■ Task list:
1: According to the rail freight excerpt below, how many trains a day now run out of Liverpool?
2: In the rail freight excerpt below, why does Mr. Worth argue that more freight trains would not put truckers out of work?

■ Extract provided:
——

But asked whether this would put truckers out of work, Mr. Worth argued this was far from the case, and improving rail networks would not be a zero-sum game.
“In the context of the truck driver shortage, every driver released by running trains can be redeployed onto store and final delivery work – typically doing three deliveries per shift, whereas they’d normally do one trunk-haul run,” he said. “So those ten trains have probably freed up 2.000-3.000 final deliveries per day – that’s not trivial.”
Despite the uptick in demand, Mr Worth said there was little risk that the existing rail networks would run out of capacity any time soon.
“There’s a fair amount of reserve capacity in the rail system, certainly for freight. As far as trunk freight is concerned, we are not looking at putting in new lines, but what we are looking at is putting back tracks. If you go back to the ‘80s, there were a lot of main lines which had formations with four tracks, that were rationalised down to two. The solution in many places is to simply reverse that process and ‘re-quadrify’ them.”
In fact, the wider renaissance in rail is freeing up new capacity for various ports to step into the breach, Mr Worth added, with growth in shortsea movements from Rotterdam and Antwerp, to ports along the east coast.
“We have several trains from Tilbury into the golden triangle of logistics around Daventry… Next year I fully expect to see that going south-west, to Bristol and South Wales, as we’ve just got gauge clearance for intermodal boxes on the Great Western main line.
“A year ago, there was a train out of Liverpool every other day. Now there are four a day. That’s a testament to how Liverpool has grown, but also how rail is now doing shorter journeys, 100-mile runs as opposed to 150-200 miles – a combination of road costs going up and rail bringing down the unit cost.”

——

■ Extracted information:
Computed values

| compound | symmetry | functional | result |
|---|---|---|---|
| C₆H₉BBr₃P | P2₁/c, monoclinic | r2SCAN+rVV10 | mean Bader basin volume (C) 14.0 Å³; mean Bader basin volume (H) 6.5 Å³; mean Bader basin volume (B) 4.6 Å³; mean Bader basin volume (P) 9.1 Å³; mean Bader basin volume (Br) 38.2 Å³ |
| Ti₃Mo₂In | P4/mmm, tetragonal | r2SCAN | mean Bader basin volume (Ti) 11.2 Å³; mean Bader basin volume (Mo) 21.9 Å³; mean Bader basin volume (In) 24.2 Å³ |
| ScNiIr | Imma, orthorhombic | r2SCAN | mean Bader basin volume (Sc) 10.5 Å³; mean Bader basin volume (Ni) 13.2 Å³; mean Bader basin volume (Ir) 21.1 Å³ |
| La₂AgPdO₆ | P1̄, triclinic | r2SCAN | mean Bader basin volume (Ag) 14.3 Å³; mean Bader basin volume (La) 17.8 Å³; mean Bader basin volume (Pd) 10.9 Å³; mean Bader basin volume (O) 12.3 Å³ |
| ScMgCu₄Al₂ | P4/mmm, tetragonal | r2SCAN | mean Bader basin volume (Sc) 10.2 Å³; mean Bader basin volume (Mg) 5.4 Å³; mean Bader basin volume (Cu) 18.7 Å³; mean Bader basin volume (Al) 11.9 Å³ |
| Sc5Ga2Sb2 | Cmce | r2SCAN | mean Bader basin volume (Sc) 12.6 Å³; mean Bader basin volume (Ga) 29.6 Å³; mean Bader basin volume (Sb) 38.8 Å³ |
| GeVO(PO₄) | P1̄, triclinic | r2SCAN+U | mean Bader basin volume (Ge) 18.4 Å³; mean Bader basin volume (V) 8.2 Å³; mean Bader basin volume (P) 2.8 Å³; mean Bader basin volume (O) 14.1 Å³ |
| AuBO₃ | P2₁/c, monoclinic | r2SCAN+rVV10 | mean Bader basin volume (Au) 17.2 Å³; mean Bader basin volume (B) 1.6 Å³; mean Bader basin volume (O) 13.0 Å³ |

——

■ Answers to the problems:
1: Four trains a day now run out of Liverpool.

2: There is a truck driver shortage, so every driver freed up by running trains can be moved onto store and final delivery work. On that work a driver typically makes three deliveries per shift instead of one trunk-haul run.